(WHAT TO PRODUCE):
Check these statements against the email thread about dpkg and bzip2, answering each with yes or no and quoting the words that decide it. 1. Christopher Barry has always been satisfied with how fast dpkg runs. 2. John Goerzen's P166 has 64 meg of RAM. 3. Compiling xfree86 on a 386/25 equivalent took 5 days.

1998-10-07 Thread Christopher Barry
Right now I'm using a 200MMX with 64MB, which used to be a 133MHz with
64MB and I always found the speed of dpkg perfectly acceptable. Are you
using the outdated dselect method that scans every single package every
time you install one little component, and do have like 400 packages
installed with 60,000 files on your disk? Please fully consider all the
points I made in my other emails.

Christopher


John Goerzen wrote:
 
 This is silly.  dpkg/dselect are already insanely slow, even on my
 P166 with 128 meg of RAM -- especially when reading database, etc.  If
 we slow down the installation so much more by using bzip2, then people
 will simply stop upgrading, or switch to other distributions because
 it is so slow.  That is not acceptable.
 
 John
 
 Christopher Barry [EMAIL PROTECTED] writes:
 
  If your mighty 386/25 with 4MB can make World the entire X distribution
  and custom kernels then surely it won't sweat a little bit of bzip2
  decompressing... and since you spend a lot less time downloading a
  bzip2ed *.deb, the extra time bzip2 would take by swapping and thrashing
  the disk should balance out nicely.
 
  Christopher
 
 
  James Troup wrote:
  
   Joseph Carter [EMAIL PROTECTED] writes in gratuitous QP:
  
On Sun, Oct 04, 1998 at 12:15:40PM +0100, James Troup wrote:
  Old/slow/lomem machines can't properly compile X or Mozilla anyway.

 Bzzt.  I've compiled xfree86 for Debian/m68k on a 386/25 equivalent
 with only 14Mb (don't ask) of memory several times.  Took 5 days,
 like, but it compiled ``properly''.
   
I doubt it would compile on my 4 meg 486.
  
   I don't; I compiled kernels on the same machine when it only had 4Mb.
  
Nor would it run there.
  
   And I know it ran on my Falcon with 4Mb...

(DATA):
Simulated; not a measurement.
{"material": "amorphous Zn₃₅Si₃₀W₂₀Sn₁₅ oxide", "nominal_atomic_percent": {"O": 64.91, "Si": 10.53, "Sn": 5.26, "W": 7.02, "Zn": 12.28}, "how_its_cells_were_made": "The learned potential PET-MAD-S 1.6 cooled 6 melts of about 99 atoms (starting temperature 3500 to 4300 K) at 77 to 95 K/ps, with its pressure corrected to DFT's, to 45% of their starting temperature, and then to 300 K in a few ps. VASP, in r²SCAN+rVV10 without spin, then relaxed each glass's atoms and volume at 0 K. Springs kept the hot anions from pairing. So fast a quench leaves more disorder than a real glass has, and the composition may really crystallise or unmix.", "cell": "Number 5 of 6. One cell's values scatter about the glass's.", "atoms_in_the_cell": {"O": 66, "Si": 11, "Sn": 5, "W": 7, "Zn": 13}, "structure": {"method": "A learned potential's quench, last relaxed in r²SCAN+rVV10 by our DFT code.", "cubic_cell_side_angstrom": 11.278, "positions_angstrom": {"O": [[2.9, 2.37, 7.22], [8.14, 1.43, 0.8], [0.34, 3.41, 11.11], [8.75, 2.87, 3.6], [3.14, 9.34, 6.2], [1.89, 7.48, 2.94], [9.42, 5.33, 9.14], [10.21, 6.5, 6.97], [6.99, 4.55, 4.83], [7.5, 9.12, 2.48], [9.06, 1.25, 5.75], [1.34, 7.01, 9.02], [4.02, 2.65, 4.96], [6.18, 3.87, 2.12], [1.33, 9.79, 8.14], [5.7, 1.32, 2.32], [8.59, 9.32, 6.59], [5.18, 7.13, 6.11], [3.97, 11.27, 4.77], [8.65, 4.67, 0.86], [2.07, 1.49, 3.47], [5.32, 2.37, 0.02], [9.05, 2.8, 9.65], [4.15, 8.71, 3.82], [1.15, 3.18, 5.33], [3.18, 8.9, 10.03], [1.35, 10.01, 4.22], [7.71, 6.79, 7.71], [11.04, 5.62, 1.26], [7.67, 7.58, 4.89], [9.09, 5.92, 3.16], [4.1, 6.47, 8.76], [9.75, 0.43, 8.48], [9.68, 7.96, 9.21], [0.76, 3.85, 8.07], [9.05, 3.7, 6.58], [6.93, 7.66, 10.99], [4.19, 7.56, 1.51], [1.51, 1.74, 9.45], [7.32, 0.11, 7.39], [4.81, 11.19, 8.55], [9.3, 10.26, 11.08], [10.74, 10.47, 6.29], [1.2, 3.67, 2.23], [10.01, 8.45, 3.86], [0.68, 8.19, 6.09], [5.02, 4.5, 6.91], [5.47, 10.06, 0.35], [1.57, 0.5, 6.18], [11.06, 10.23, 1.94], [11.0, 0.76, 11.12], [6.61, 1.97, 5.36], [1.99, 1.57, 0.82], [3.71, 3.09, 2.12], [2.19, 5.34, 0.36], [5.97, 2.25, 8.24], [3.18, 3.85, 9.28], [4.02, 6.02, 3.69], [2.48, 5.82, 6.45], [5.97, 8.53, 8.54], [5.84, 9.7, 5.62], [7.04, 0.4, 9.87], [6.71, 6.79, 2.49], [6.27, 4.94, 9.82], [0.51, 9.42, 10.88], [9.18, 7.43, 1.27]], "Si": [[6.2, 0.65, 8.49], [0.93, 1.9, 10.95], [2.1, 2.94, 8.5], [9.24, 6.74, 8.27], [5.17, 2.67, 1.58], [2.24, 2.44, 2.18], [4.33, 9.73, 5.08], [0.92, 4.58, 0.9], [10.8, 10.44, 0.43], [9.49, 5.85, 1.57], [3.48, 7.46, 2.98]], "Sn": [[5.97, 8.37, 1.26], [10.1, 3.7, 8.26], [5.81, 5.34, 3.41], [8.91, 0.9, 10.33], [6.76, 8.37, 6.74]], "W": [[1.53, 8.74, 9.52], [2.32, 1.94, 5.29], [1.37, 9.88, 5.94], [8.02, 3.05, 5.18], [9.13, 11.15, 6.88], [4.15, 6.0, 7.03], [8.42, 7.75, 3.28]], "Zn": [[5.14, 3.41, 9.66], [0.84, 6.48, 7.09], [4.9, 2.58, 6.71], [6.25, 6.79, 9.38], [6.34, 0.47, 0.57], [5.25, 1.16, 4.13], [5.02, 9.71, 9.73], [8.12, 3.03, 1.76], [7.97, 4.47, 10.34], [10.0, 8.15, 5.83], [0.59, 8.79, 2.83], [8.71, 8.35, 10.8], [2.8, 5.67, 9.96]]}}, "density": {"method": "The volume that VASP's r²SCAN+rVV10 gave after the learned potential's quench.", "known_error": "It was 4% from the measured density (root mean square) in 45 oxide glasses and dense films.", "g_per_cm3": 4.74}, "thermal_conductivity": {"method": "Calculated by the harmonic theory of Allen and Feldman, in r²SCAN+rVV10 without spin, by our plane-wave PAW DFT code. That relaxed the cell's atoms again at its volume, to 0.003 eV/Å, and found its force constants by perturbation theory, at 500 eV and Γ. They were interpolated to 4×4×4 wavevectors, with the long-ranged forces of the Born charges. A mode's diffusivity sums its couplings to the others by the heat flux, and we gave that sum's delta function a Gaussian's standard deviation of 1.1 meV, which is four spacings of the lower half of the modes. The modes have Bose–Einstein statistics, and the structure is frozen at every temperature. Anharmonicity, the long free paths of sound waves, any electrons' heat and a film's interfaces are left out.", "known_error": "It usually reads low, and it failed its check on films. For about 55 bulk oxide glasses at room temperature, it gave a median 0.8 of the measured value, and 0.65 to 1.1 for eight in ten. About a quarter of those were measured as diffusivities, which we multiplied by our own heat capacities. For 19 oxide and nitride films the median was 0.8 too, but that range was 0.5 to 1.6, and it predicted the changes between one laboratory's films no better than assuming none. In–Zn and In–Ga–Zn oxides read 0.45 to 0.75, and no oxide of Hf or Zr could be checked. Other temperatures are nearly unchecked, and the cold values can be much lower still, as Si₃N₄'s was at 100 K.", "at_300_k_w_per_m_k": 0.526, "along_x_y_and_z_at_300_k_w_per_m_k": [0.537, 0.492, 0.549], "by_temperature_w_per_m_k": {"100 K": 0.32, "150 K": 0.405, "200 K": 0.459, "250 K": 0.497, "300 K": 0.526, "400 K": 0.565, "500 K": 0.589, "600 K": 0.604}}, "dielectric_response": {"method": "Perturbation theory in r²SCAN+rVV10 by our DFT code, on a shifted 2×2×2 mesh, with the ions' part from the harmonic modes at Γ. One soft mode can dominate that part in a cell.", "known_error": "These weren't themselves checked against measurements. In 356 oxide cells both constants were a median 2% above those of a method in VASP, whose static constant erred by about 25% against measured oxides. That one was 1.6 to 1.8 times too high for five of nine films with much La or Zr, and only 0.4 to 0.6 of the four highest measured constants, those of Nb₂O₅, SrTa₂O₆, LaLuO₃ and a bismuth borate.", "electronic_dielectric_constant": 3.24, "static_dielectric_constant": 8.59, "mean_born_charges_e": {"O": -1.83, "Si": 3.31, "Sn": 3.96, "W": 5.18, "Zn": 2.16}}, "run_times": ["r²SCAN+rVV10 relaxation, perturbation theory with a field and Allen–Feldman sums in our DFT code (102 atoms): 650 s on 16 vCPUs (AMD EPYC)."]}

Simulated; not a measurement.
{"formula": "Rb2TeSe2", "space_group": "Cmc2_1", "property": "surface energy and band edges", "of": {"face": "(1 1 1)", "terminations": ["RbSe, with Rb at 0.61 Å beneath it as cut", "Rb, with Se at 0.77 Å beneath it as cut"]}, "method": {"name": "r²SCAN+rVV10 on a slab", "program": "dft"}, "notes": ["The cut breaks 11.6 Rb–Se (3.48 to 3.54 Å) and 2.9 Rb–Te (3.76 to 4.05 Å) bonds per nm², for the two new faces together.", "The slab's two sides differ, so its energy and stress are their means, and any pair of numbers is in the order of the terminations.", "The slab is bare and stoichiometric. A learned potential (PET-OMat) chose its cut.", "The values leave out spin–orbit coupling.", "The remaining notes are on the crystal's structure and ground state.", "Without spin–orbit coupling, a narrow gap in r²SCAN+rVV10 of a compound of Sb, Te, Hg or Tl can be too wide as well as too narrow."], "caution": "Some of these results are doubtful; see the notes after them.", "values": {"mean_surface_energy_J_per_m2": null, "ionisation_energy_eV": null, "electron_affinity_eV": null}, "structure": {"cell": {"a": 7.917, "b": 10.927, "c": 7.972}, "sites": [["Rb", "4a", 0, 0.0767, 0], ["Rb", "4a", 0, 0.3996, 0.2], ["Te", "4a", 0, 0.279, 0.6419], ["Se", "8b", 0.2544, 0.1609, 0.3386]], "relaxed_in": "r²SCAN+rVV10", "starting_structure": "a calculated one from the Materials Cloud three-dimensional crystals database, as copied in the data set Massive Atomic Diversity", "slab": {"atoms": 50, "thickness_A": 25.0, "surface_cell": {"a": 6.75, "b": 10.44, "gamma": 78.4}}}, "ground_state": {"method": "r²SCAN+rVV10", "program": "dft", "energy_above_hull_meV_per_atom": 0, "magnetic_order": "none"}, "notes_on_the_results": {"notes": ["As cut, the slab has an electric field inside, from a polar cut or from charge that passes between its sides, and it wasn't relaxed. Another termination of this face needn't have one. Such a field tilts a slab's levels, and makes its energy depend on its thickness. So its figures are unreliable, and none is given as a value."], "on_the_method": {"known_error": "None applies, since it gives no value."}}, "run_times": {"this_property": ["The learned potential PET-OMat, first guess at the structure, which DFT may not use (10 atoms): 12 s on 4 vCPUs (AMD EPYC).", "The learned potential PET-OMat, screening and relaxations of candidate slabs, 4 runs (at most 128 atoms): from 41 s (1 face) to 5.6 min (13 faces) on 16 vCPUs (AMD EPYC), summing to 8.4 min.", "r²SCAN+rVV10 relaxation in a fixed cell, 2 runs (9 k-points, cell with vacuum, 5 steps): 66 s (20 atoms) and 84 s (30 atoms) on 16 vCPUs (Intel Xeon).", "r²SCAN+rVV10 single point, 6 runs: from 29 s (10 atoms, 36 k-points) to 85 s (20 atoms, 20 k-points) on 4 vCPUs, summing to 5.0 min.", "r²SCAN+rVV10 single point, 6 runs: from 20 s (30 atoms, 9 k-points, cell with vacuum) to 9.7 min (100 atoms, 30 k-points, cell with vacuum) on 16 vCPUs (Intel Xeon), summing to 22 min.", "r²SCAN+rVV10 single point with band energies, 3 runs (bands at 16 k-points, cell with vacuum): from 41 s (30 atoms, 9 k-points) to 85 s (40 atoms, 16 k-points) on 16 vCPUs (AMD EPYC), summing to 3.3 min.", "r²SCAN+rVV10 single point with band energies (10 atoms, 48 k-points, bands at 1 k-point): 15 s on 4 vCPUs (AMD EPYC).", "HSE06 single point with band energies (10 atoms, 48 k-points, bands at 4 k-points): 67 s on 16 vCPUs (Intel Xeon).", "r²SCAN+rVV10 single point (20 atoms, 4 k-points, cell with vacuum): 29 s on 4 vCPUs (AMD EPYC).", "r²SCAN+rVV10 single point, 6 runs (cell with vacuum): from 21 s (30 atoms, 9 k-points) to 41 s (40 atoms, 16 k-points) on 16 vCPUs (AMD EPYC), summing to 3.1 min.", "HSE06 single point, 3 runs (cell with vacuum): from 30 s (20 atoms, 4 k-points) to 2.8 min (30 atoms, 9 k-points) on 16 vCPUs (AMD EPYC), summing to 5.3 min.", "r²SCAN+rVV10 relaxation in a fixed cell, 4 runs (9 k-points, cell with vacuum): from 29 s (30 atoms, 6 steps) to 36 s (40 atoms, 5 steps) on 16 vCPUs (AMD EPYC), summing to 2.2 min.", "r²SCAN+rVV10 single point with band energies (10 atoms, 3×3×3 k-mesh, bands at 1 k-point): 31 s on 4 vCPUs (Intel Xeon).", "Together these used 13 vCPU-hours.", "These runs were for 6 cuts of its faces together."]}}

(YOUR RESPONSE):
1. Yes: "I always found the speed of dpkg perfectly acceptable"
2. No: "P166 with 128 meg of RAM"
3. Yes: "Took 5 days"